Search-based Path Planning for a High Dimensional Manipulator in Cluttered Environments Using Optimization-based Primitives

TL;DR

This paper presents a novel search-based path planning method for a high-dimensional snake robot in cluttered environments, utilizing optimization-driven actions and homotopy-aware heuristics to improve navigation efficiency.

Contribution

It introduces a dynamic action generation method, lazy optimization evaluation, and homotopy-based heuristics within a multi-heuristic framework for high-dimensional manipulation in cluttered spaces.

Findings

Effective navigation in simulation within a turbine environment.

Improved planning efficiency with optimization-based actions.

Successful handling of high-dimensional constraints.

Abstract

In this work we tackle the path planning problem for a 21-dimensional snake robot-like manipulator, navigating a cluttered gas turbine for the purposes of inspection.
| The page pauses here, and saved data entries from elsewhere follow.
According to r²SCAN, Nb₃VMn₈ (P1) has a largest sphere-integrated spin magnetic moment of 3.02 μ_B.
At the r2SCAN+rVV10 level, GdSeI (Pmmn) shows a largest sphere-integrated spin magnetic moment of 6.99 μ_B.
At the r2SCAN+rVV10 level, K₂TcBr₄Cl₂ (C2/m) shows a largest sphere-integrated spin magnetic moment of 2.07 μ_B.
At the r²SCAN level, Zr₃MnRu₄ (P4/mmm) shows a largest sphere-integrated spin magnetic moment of 3.91 μ_B.
According to r2SCAN+U+rVV10, BaMnSn₂F₈ (P1̄) has a largest sphere-integrated spin magnetic moment of 4.19 μ_B.
According to r2SCAN+U+rVV10, Tl₃In₃CrBr₈ (C2/m) has a largest sphere-integrated spin magnetic moment of 3.60 μ_B.
According to r2SCAN+U+rVV10, Rb₂AgVBr₆ (C2/m) has a largest sphere-integrated spin magnetic moment of 1.87 μ_B.
At the r2SCAN+rVV10 level, Hf₄Fe₂Bi₅ (P2/m) shows a largest sphere-integrated spin magnetic moment of 1.47 μ_B.
According to r²SCAN, U3Cu3Sn4 (I-43d) has a largest sphere-integrated spin magnetic moment of 2.39 μ_B, an average spin splitting in the highest 1 eV of occupied states of 0.025 eV, a mean spin-splitting energy over the first 1 eV of the unoccupied bands of 0.051 eV and a stabilization energy of the best altermagnetic state over the best competing magnetic state of 3.0 meV per magnetic atom.
At the r2SCAN+rVV10 level, Rb₂CoPt₂Se₄ (C2/m) shows a largest sphere-integrated spin magnetic moment of 1.11 μ_B.
According to r2SCAN+U, Li₅PuO₅ (C2/m) has a largest sphere-integrated spin magnetic moment of 2.72 μ_B.
According to r²SCAN, TiMnIrGa (I4̄m2) has a largest sphere-integrated spin magnetic moment of 3.70 μ_B.
According to r2SCAN+U, PbFe₂V₂O₈F₂ (C2/m) has a largest sphere-integrated spin magnetic moment of 4.02 μ_B and a stabilization energy of the best altermagnetic state over the best competing magnetic state of -0.3 meV per magnetic atom.
At the r2SCAN+U level, TiV₅(PO₄)₆ (P1) shows a largest sphere-integrated spin magnetic moment of 2.16 μ_B.
According to r²SCAN, Ni2Pt6Au (C2/m) has a largest sphere-integrated spin magnetic moment of 1.21 μ_B.
At the r²SCAN level, CaCo6As4 (P-6m2) shows a largest sphere-integrated spin magnetic moment of 1.08 μ_B.
At the r2SCAN+U+rVV10 level, ordered Rb₀.₅Na₀.₅FeBr₄ (C2/m) shows a largest sphere-integrated spin magnetic moment of 3.89 μ_B.
According to r²SCAN, BaFe₃Sn₆ (Cmcm) has a largest sphere-integrated spin magnetic moment of 2.49 μ_B and a stabilization energy of the best altermagnetic state over the best competing magnetic state of -152 meV per magnetic atom.
At the r2SCAN+U level, NaScNp₂O₈ (Cmmm) shows a largest sphere-integrated spin magnetic moment of 0.96 μ_B.
At the r2SCAN+U level, MgFeGeO4 (Imma) shows a largest sphere-integrated spin magnetic moment of 3.47 μ_B and a stabilization energy of the best altermagnetic state over the best competing magnetic state of -6.4 meV per magnetic atom.
According to r2SCAN+rVV10, FeVTe₃ (P2₁/m) has a largest sphere-integrated spin magnetic moment of 3.04 μ_B.
At the r²SCAN level, V₅Ga (Cmmm) shows a largest sphere-integrated spin magnetic moment of 1.36 μ_B.
According to r²SCAN, Mo4Fe3 (P6/mmm) has a largest sphere-integrated spin magnetic moment of 2.38 μ_B.
According to r2SCAN+rVV10, Zr₃TeBr₇ (P3m1) has a largest sphere-integrated spin magnetic moment of 0.54 μ_B.
At the r²SCAN level, V₄Ir₅Al (P4/mmm) shows a largest sphere-integrated spin magnetic moment of 0.76 μ_B.
At the r²SCAN level, YbRh3C (Pm-3m) shows a largest sphere-integrated spin magnetic moment of 0.60 μ_B.
At the r²SCAN level, EuRhGe₃ (I4mm) shows a largest sphere-integrated spin magnetic moment of 6.76 μ_B.
At the r²SCAN level, Sc₄Ga₃ (R3̄) shows a largest sphere-integrated spin magnetic moment of 0.53 μ_B.
According to r²SCAN, V₃Ru₃Ir₂ (Pmmm) has a largest sphere-integrated spin magnetic moment of 0.58 μ_B.
At the r²SCAN level, K₃NpMo₂O₁₀ (P1̄) shows a largest sphere-integrated spin magnetic moment of 1.56 μ_B.
At the r²SCAN level, Ti₄MnPd₃ (P4/mmm) shows a largest sphere-integrated spin magnetic moment of 0.86 μ_B.
At the r²SCAN level, K₄U₃TiN₈ (C2) shows a largest sphere-integrated spin magnetic moment of 0.86 μ_B.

Heuristic search based approaches are effective planning strategies for common manipulation domains. However, their performance on high dimensional systems is heavily reliant on the effectiveness of the action space and the heuristics chosen. The complex nature of our system, reachability constraints, and highly cluttered turbine environment renders naive choices of action spaces and heuristics ineffective. To this extent we have developed i) a methodology for dynamically generating actions based on online optimization that help the robot navigate narrow spaces, ii) a technique for lazily generating these computationally expensive optimization actions to effectively utilize resources, and iii) heuristics that reason about the homotopy classes induced by the blades of the turbine in the robot workspace and a Multi-Heuristic framework which guides the search along the relevant classes. The impact of our contributions is presented through an experimental study in simulation, where the 21 DOF manipulator navigates towards regions of inspection within a turbine.